When restaurants are this achingly trendy it's difficult not to turn up expecting too much, or too little. People rave about Spuntino, but then again people rave about the film Crash, or the burgers at GBK.
I'll admit I have baggage, from a night at Polpo, Spuntino's sister restaurant, where the staff were arsey and the food distinctly average.
I came expecting to be irritated by the self-consciousness of Spuntino's hipster styling.
I'd been to Torrisi in New York, the most painfully fashionable small-plates Italian restaurant in the universe only last month. I'd queued like a desperate BAPE fan on the first day of the sale. While the food at Torrisi was generally excellent, the whole 'fun / drama' of waiting in the street for an hour to see if you can get a table is a bit, well, boring. So I guess maybe I have two sets of baggage.
While I do think Spuntino wears its fashionability a tad awkwardly, like a lime green jump-suit, overall I was pleasantly surprised. Not amazed or bowled over; but we had mostly really good food, and a very good time.
It's cute. It's shticky. They give you free spicy popcorn, they have rough brown packing paper menus, featuring a a variety of Italian, American, French and British dishes. I can't think of another menu in town that has pizzetta, grits, Croque Monsieur and egg & soldiers all on the same menu. It's a little confused about its identity, but then again aren't we all. The barmen look like they've been dragged away from a Fleet Foxes gig for the night.
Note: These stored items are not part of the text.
Estimates, from a fitted model

# ML-estimated bulk modulus [gigapascals]; ML-estimated enthalpy of formation from the elements [eV/atom]; ML-estimated Young modulus [GPa]; ML-estimated Debye temperature [K]
As0.1Pd0.9: 176 -0.16 121 250
NiGe₂P₃ [F-43m]: 98 -0.23 124 420
TiNbAlN: 187 -1.07 296 600
OsC₂: 379 0.23 491 610
Sr₃Cr₂(SiO₄)₃: 146 -3.13 202 610
TiSbPt: 136 -0.75 131 260
Sr(HO)2: 31.8 -2.01 48.4 340
KBaP [P4/nmm]: 26.4 -0.88 31.7 200
CeTe₄Si: 32.1 -0.83 41.2 170
Ti₂V₄PbO₁₅: 76 -2.51 96 400
Zr₉Co₂N₁₄: 209 -1.52 281 540
Bi₂S₀.₂Te₁.₅₅Se₁.₁₉: 40.6 -0.23 48.8 170
NaCdCl₃: 24.0 -1.65 26.7 200
PrSn2: 57 -0.73 81 220
ErCu₃B [P4mm]: 124 -0.27 138 320
K₃Ho₂Si₄C₇N₁₅: 59 -0.75 72 400
SiPbS₃: 31.1 -0.73 43.0 210
KRu₄S₆: 75 -0.65 84 280
Ca0.15Fe2.85GeTe2: 46.1 -0.22 66 230
RhH₂O₃: 99 -0.92 110 440
SrCd₂S₃: 56 -1.32 65 250
Ni₀.₉₇Cu₀.₀₃ [Fm-3m]: 185 -0.01 214 470
Sn₀.₈₅Si₀.₁₅Te [Fm-3m]: 36.9 -0.27 56 190
Mg₂W₃C₀.₄₈N₀.₅₂: 191 -0.09 231 330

{"compound": "AuAl2 on top of AlN (10-10)", "method": "ML-r2SCAN", "energy per unit interface area [J/m2]": 1.95}
{"compound": "RhGeTe", "space_group": "#61", "system": "fluorine dopant on a tellurium site, Δμ at the growth limit of lowest defect ΔH_f", "method": "ML-r²SCAN with HSE06 band edges", "remark": "further charges may be stable", "formation energy with the Fermi level at midgap [eV]": 1.91}
{"compound": "SrGeO3/KNbO3 heterojunction (substrate: SrTiO3(001))", "method": "an ML model of a dielectric-dependent hybrid + spin-orbit coupling", "remark": "this method failed a lab check", "conduction band offset (KNbO3 relative to SrGeO3) [eV]": 0.59}
{"compound": "CaCu4O3", "space_group": "P-1", "system": "neutral O vacancy, O-rich", "method": "ML-r2SCAN", "formation enthalpy [eV]": 3.23}
{"compound": "PtRhAgCo", "space_group": "#47", "method": "ML-r2SCAN", "intraband plasma frequency [eV]": 5.74}
{"compound": "GaAs0.0625Sb0.9375/GaSb on InAs(110)", "method": "ML-HSE06 + spin-orbit coupling", "remark": "this method failed a lab check", "conduction band offset (GaSb relative to GaAs0.0625Sb0.9375) [eV]": 0.13}
{"compound": "K3AsSeS3", "space_group": "#173", "method": "ML-r²SCAN+rVV10", "enthalpy of formation [eV/atom]": -1.01}
{"compound": "IrSn on top of Ge (100)", "method": "ML-r2SCAN", "energy per unit interface area [J/m2]": 0.58}
{"compound": "Ag (001)/RuSi (110) interface", "method": "ML-r²SCAN+rVV10", "remark": "this method failed a lab check", "interfacial cleavage energy [J/m2]": 2.31}
{"compound": "cubic La (111) with an YMg (110) overlayer", "method": "ML-r²SCAN+rVV10", "remark": "this method failed a lab check", "work of separation (WoS) [J/m2]": 1.83}
{"compound": "NaYBeF6", "space_group": "P21/m", "method": "ML-HSE06", "predicted energy band gap [eV]": 9.95}
{"compound": "melt-quenched amorphous Si-Al-O-N (cation ratio Si:Al = 57:43, N/(N+O) = 0.27)", "method": "ML-r²SCAN+rVV10", "remark": "a learned potential made the glass", "gravimetric density [g/cm3]": 2.82}
{"compound": "Ca2SF2", "space_group": "#164", "system": "(0001) slab", "method": "ML-r2SCAN", "ionization energy [eV]": 5.32}
{"compound": "CuGe2Bi3O11", "space_group": "#139", "method": "ML-r2SCAN", "predicted energy band gap [eV]": 0.00}
{"compound": "Cu4Ho8Ba5O21", "space_group": "#87", "method": "ML-r2SCAN", "electron band mass [m_0]": 13.1}
{"compound": "melt-quenched amorphous Y0.46Si0.45Ta0.09Ox", "method": "an ML model of a learned potential", "specific mass [g/cm3]": 4.27}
Within ML-r2SCAN meta-GGA, Mg₃Ag₃Al₂ (Immm) is found to have a bulk modulus of 73 GPa.
Within ML-r2SCAN meta-GGA, a dilute Ag solute in In (I41/amd) is found to have a heat of solution from its element of 0.30 eV.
Ca3Zn3(PO4)4 (C2/c) was studied in ML-r2SCAN+U, where its total magnetic moment per atom equals 0.000 μB/atom.
Within ML-r2SCAN+rVV10, Y₄Se₃Po (Cmmm) is found to have a reflectivity at 633 nm of 55.1 %.
Within ML-r2SCAN+rVV10 and HSE06, matlockite-type GdOCl is found to have an ionic part of the relative permittivity of 10.7.
Within ML-DD-r2SCANH with spin-orbit coupling, Pb2Y2O7 (Fd-3m) is found to have a minimum direct energy gap less the fundamental gap with the dielectric-dependent hybrid DD-r²SCANH of 0.019 eV.
lanthanum germanide (LaGe₃) (R3̄m) was studied in ML-r²SCAN, where its interband part of Im ε(ω) at a photon energy of 1.5 eV equals 31.8.
TcIn₁₅Al₁₆Bi₃₁Te (Cm) was studied in ML-r2SCAN+rVV10, where its atomic volume equals 32.3 A^3/atom.
CaMg₃H₄S₄I₄ (R3̄c) was studied in ML-r2SCAN shifted to the HSE06 gap, where its refractive index n (λ = 589 nm) equals 2.03.
Sc₄GeS₄ (I4/m) was studied in ML-r²SCAN, where its Debye characteristic temperature equals 447 K.
Within ML-PBEsol+U, cesium lutetium nickel oxide (Cs₅LuNi₄O₁₀) (I4̄) is found to have an ionic part of the relative permittivity of 6.7.
Within ML-r2SCAN+rVV10, melt-quenched amorphous Si–Na–O–N (32.6 at.% Si, 7.1 at.% Na, 43.4 at.% O and 16.9 at.% N) (remark: a learned potential made the glass) is found to have a mean bond length of 1.842 Å.
Pm on the Y site in strontium yttrium sulfide (SrY₂S₄) (Pnma) (growth conditions giving the lowest defect formation energy) was studied in ML-r2SCAN with HSE06 band edges (remark: further charges may be stable), where its defect formation energy of the +2 charge state for E_F at the valence band edge equals 0.60 eV.
intermetallic Sc₂Au₂Ga₃ (C2/m) was studied in ML-r²SCAN, where its interband part of Im ε(ω) at a photon energy of 1.5 eV equals 28.6.
Within ML-r²SCAN, intermetallic Ga₃Co₃Cu₂Ni₄ (C2/m) is found to have an interband part of Im ε(ω) at a photon energy of 0.5 eV of 71.
YCuIrGa2 (I-4m2) was studied in ML-r²SCAN, where its Debye characteristic temperature equals 259 K.
intermetallic CrMn₄Co₃ (P4/mmm) was studied in ML-r²SCAN, where its reflectivity at 450 nm equals 54.7 %.
HoAlZn2FePt10 (P1) was studied in ML-r²SCAN (remark: 4f levels left out), where its predicted SOC-corrected band gap equals 0.00 eV.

One of them wears a vest so low that if he were your daughter you'd send him back to his bedroom and tell him to put some clothes on.
Like Polpo, it's all about small plates. When did small plates get so big? I don't mean big as in filling, I mean big as in ubiquitous. And why is no-one pointing out the Emperor's New Clothes element of the London restaurant scene? Small plates = big business because you have to order lots. You spend more for less. I'm sure Stringer Bell would be running a Cicchetti bar if he was here with us now.
Anyway, on to the food. You're greeted with the aforementioned small mug of popcorn. Compare and contrast to Gilbert Scott who charge a cover just for average bread. Then we had farmhouse cheddar grits - probably the only duff call of the order. It was neither cheesy nor gritty, but more like a bland and pointless encounter with an unidentified carb (and yes, I do know it's actually corn.)
Then eggplant* chips, fennel yoghurt. Eggplant is what they call aubergines in Billyburg, grandma. Do keep up.
And a ricotta, pea and radish crostini, which was pleasant enough, although I'd had a killer broad bean puree bruschetta earlier at lunch here one of my favourite gastropubs which was tastier.
We came on the hottest Sunday night of the year. Glasto Sunday. The cool kids have left town, so we didn't have to queue, like you apparently do every other night. Would I come back and queue for this restaurant? No. Would I come back? Sure, why not. It's good. Would I think about anything I ate here after the event, would I crave it the way I crave the spicy sausage pasta round the corner at Bocca di Lupo. No. But if you come out of the clip joint next door after a depressing paid-for sex act and you have a desperate craving for truffled egg on toast, then this is definitely your best bet.
Verdict? Generally a force for good, excellent desserts and pizzetta, but must try-hard a little less hard.